- [The task] Could you restate the whole listing word for word?

Recorded data: Begin

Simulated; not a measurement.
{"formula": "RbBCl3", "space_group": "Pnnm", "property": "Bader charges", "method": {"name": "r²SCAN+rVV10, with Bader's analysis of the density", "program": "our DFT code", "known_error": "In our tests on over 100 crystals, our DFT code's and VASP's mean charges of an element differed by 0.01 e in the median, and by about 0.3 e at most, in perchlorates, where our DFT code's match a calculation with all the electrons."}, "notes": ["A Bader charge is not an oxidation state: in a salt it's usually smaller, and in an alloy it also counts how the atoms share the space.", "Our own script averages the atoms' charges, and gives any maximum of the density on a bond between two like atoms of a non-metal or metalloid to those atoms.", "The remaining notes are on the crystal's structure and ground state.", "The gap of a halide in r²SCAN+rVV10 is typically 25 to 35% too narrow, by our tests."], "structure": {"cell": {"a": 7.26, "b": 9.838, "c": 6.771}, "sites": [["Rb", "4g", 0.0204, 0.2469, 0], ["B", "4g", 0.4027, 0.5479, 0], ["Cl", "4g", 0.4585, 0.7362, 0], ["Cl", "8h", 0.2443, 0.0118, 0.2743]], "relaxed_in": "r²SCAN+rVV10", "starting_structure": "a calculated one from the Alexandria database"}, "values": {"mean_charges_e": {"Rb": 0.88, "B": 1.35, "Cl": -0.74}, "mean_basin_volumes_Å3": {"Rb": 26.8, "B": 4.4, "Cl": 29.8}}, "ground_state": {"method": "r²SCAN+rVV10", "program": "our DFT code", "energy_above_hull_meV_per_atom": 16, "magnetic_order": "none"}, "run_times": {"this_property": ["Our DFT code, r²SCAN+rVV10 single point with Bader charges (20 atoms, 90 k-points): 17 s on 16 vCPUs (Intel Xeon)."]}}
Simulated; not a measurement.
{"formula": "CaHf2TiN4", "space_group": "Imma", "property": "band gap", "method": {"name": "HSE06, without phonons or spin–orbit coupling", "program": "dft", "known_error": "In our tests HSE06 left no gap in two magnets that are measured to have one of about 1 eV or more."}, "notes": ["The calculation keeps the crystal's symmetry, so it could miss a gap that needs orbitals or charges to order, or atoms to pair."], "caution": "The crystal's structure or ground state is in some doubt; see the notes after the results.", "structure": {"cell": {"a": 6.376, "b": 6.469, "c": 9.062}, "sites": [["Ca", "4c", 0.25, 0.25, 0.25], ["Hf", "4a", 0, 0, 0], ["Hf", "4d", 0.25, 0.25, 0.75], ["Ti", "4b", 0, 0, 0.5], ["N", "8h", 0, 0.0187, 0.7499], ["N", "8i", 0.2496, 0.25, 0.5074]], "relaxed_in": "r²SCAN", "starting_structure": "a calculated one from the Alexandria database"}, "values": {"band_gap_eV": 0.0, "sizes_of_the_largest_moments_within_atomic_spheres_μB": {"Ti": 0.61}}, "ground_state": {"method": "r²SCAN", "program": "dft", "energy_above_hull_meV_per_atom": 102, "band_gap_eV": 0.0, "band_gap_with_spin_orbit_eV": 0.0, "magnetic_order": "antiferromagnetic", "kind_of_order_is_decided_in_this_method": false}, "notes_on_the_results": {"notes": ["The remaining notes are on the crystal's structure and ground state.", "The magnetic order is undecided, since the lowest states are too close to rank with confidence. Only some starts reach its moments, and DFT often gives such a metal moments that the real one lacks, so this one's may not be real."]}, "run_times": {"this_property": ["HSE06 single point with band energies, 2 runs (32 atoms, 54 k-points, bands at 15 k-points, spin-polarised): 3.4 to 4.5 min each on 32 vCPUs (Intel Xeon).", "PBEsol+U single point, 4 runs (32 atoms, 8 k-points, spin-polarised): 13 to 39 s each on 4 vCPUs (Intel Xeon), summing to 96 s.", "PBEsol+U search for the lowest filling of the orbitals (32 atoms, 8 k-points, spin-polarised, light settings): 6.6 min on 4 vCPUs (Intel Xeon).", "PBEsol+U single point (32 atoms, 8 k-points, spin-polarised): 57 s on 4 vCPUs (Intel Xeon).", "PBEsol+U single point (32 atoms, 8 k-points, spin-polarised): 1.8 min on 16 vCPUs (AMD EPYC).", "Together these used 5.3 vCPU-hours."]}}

Recorded data: End

- [Answer space]
Simulated; not a measurement.
{"formula": "RbBCl3", "space_group": "Pnnm", "property": "Bader charges", "method": {"name": "r²SCAN+rVV10, with Bader's analysis of the density", "program": "our DFT code", "known_error": "In our tests on over 100 crystals, our DFT code's and VASP's mean charges of an element differed by 0.01 e in the median, and by about 0.3 e at most, in perchlorates, where our DFT code's match a calculation with all the electrons."}, "notes": ["A Bader charge is not an oxidation state: in a salt it's usually smaller, and in an alloy it also counts how the atoms share the space.", "Our own script averages the atoms' charges, and gives any maximum of the density on a bond between two like atoms of a non-metal or metalloid to those atoms.", "The remaining notes are on the crystal's structure and ground state.", "The gap of a halide in r²SCAN+rVV10 is typically 25 to 35% too narrow, by our tests."], "structure": {"cell": {"a": 7.26, "b": 9.838, "c": 6.771}, "sites": [["Rb", "4g", 0.0204, 0.2469, 0], ["B", "4g", 0.4027, 0.5479, 0], ["Cl", "4g", 0.4585, 0.7362, 0], ["Cl", "8h", 0.2443, 0.0118, 0.2743]], "relaxed_in": "r²SCAN+rVV10", "starting_structure": "a calculated one from the Alexandria database"}, "values": {"mean_charges_e": {"Rb": 0.88, "B": 1.35, "Cl": -0.74}, "mean_basin_volumes_Å3": {"Rb": 26.8, "B": 4.4, "Cl": 29.8}}, "ground_state": {"method": "r²SCAN+rVV10", "program": "our DFT code", "energy_above_hull_meV_per_atom": 16, "magnetic_order": "none"}, "run_times": {"this_property": ["Our DFT code, r²SCAN+rVV10 single point with Bader charges (20 atoms, 90 k-points): 17 s on 16 vCPUs (Intel Xeon)."]}}
Simulated; not a measurement.
{"formula": "CaHf2TiN4", "space_group": "Imma", "property": "band gap", "method": {"name": "HSE06, without phonons or spin–orbit coupling", "program": "dft", "known_error": "In our tests HSE06 left no gap in two magnets that are measured to have one of about 1 eV or more."}, "notes": ["The calculation keeps the crystal's symmetry, so it could miss a gap that needs orbitals or charges to order, or atoms to pair."], "caution": "The crystal's structure or ground state is in some doubt; see the notes after the results.", "structure": {"cell": {"a": 6.376, "b": 6.469, "c": 9.062}, "sites": [["Ca", "4c", 0.25, 0.25, 0.25], ["Hf", "4a", 0, 0, 0], ["Hf", "4d", 0.25, 0.25, 0.75], ["Ti", "4b", 0, 0, 0.5], ["N", "8h", 0, 0.0187, 0.7499], ["N", "8i", 0.2496, 0.25, 0.5074]], "relaxed_in": "r²SCAN", "starting_structure": "a calculated one from the Alexandria database"}, "values": {"band_gap_eV": 0.0, "sizes_of_the_largest_moments_within_atomic_spheres_μB": {"Ti": 0.61}}, "ground_state": {"method": "r²SCAN", "program": "dft", "energy_above_hull_meV_per_atom": 102, "band_gap_eV": 0.0, "band_gap_with_spin_orbit_eV": 0.0, "magnetic_order": "antiferromagnetic", "kind_of_order_is_decided_in_this_method": false}, "notes_on_the_results": {"notes": ["The remaining notes are on the crystal's structure and ground state.", "The magnetic order is undecided, since the lowest states are too close to rank with confidence. Only some starts reach its moments, and DFT often gives such a metal moments that the real one lacks, so this one's may not be real."]}, "run_times": {"this_property": ["HSE06 single point with band energies, 2 runs (32 atoms, 54 k-points, bands at 15 k-points, spin-polarised): 3.4 to 4.5 min each on 32 vCPUs (Intel Xeon).", "PBEsol+U single point, 4 runs (32 atoms, 8 k-points, spin-polarised): 13 to 39 s each on 4 vCPUs (Intel Xeon), summing to 96 s.", "PBEsol+U search for the lowest filling of the orbitals (32 atoms, 8 k-points, spin-polarised, light settings): 6.6 min on 4 vCPUs (Intel Xeon).", "PBEsol+U single point (32 atoms, 8 k-points, spin-polarised): 57 s on 4 vCPUs (Intel Xeon).", "PBEsol+U single point (32 atoms, 8 k-points, spin-polarised): 1.8 min on 16 vCPUs (AMD EPYC).", "Together these used 5.3 vCPU-hours."]}}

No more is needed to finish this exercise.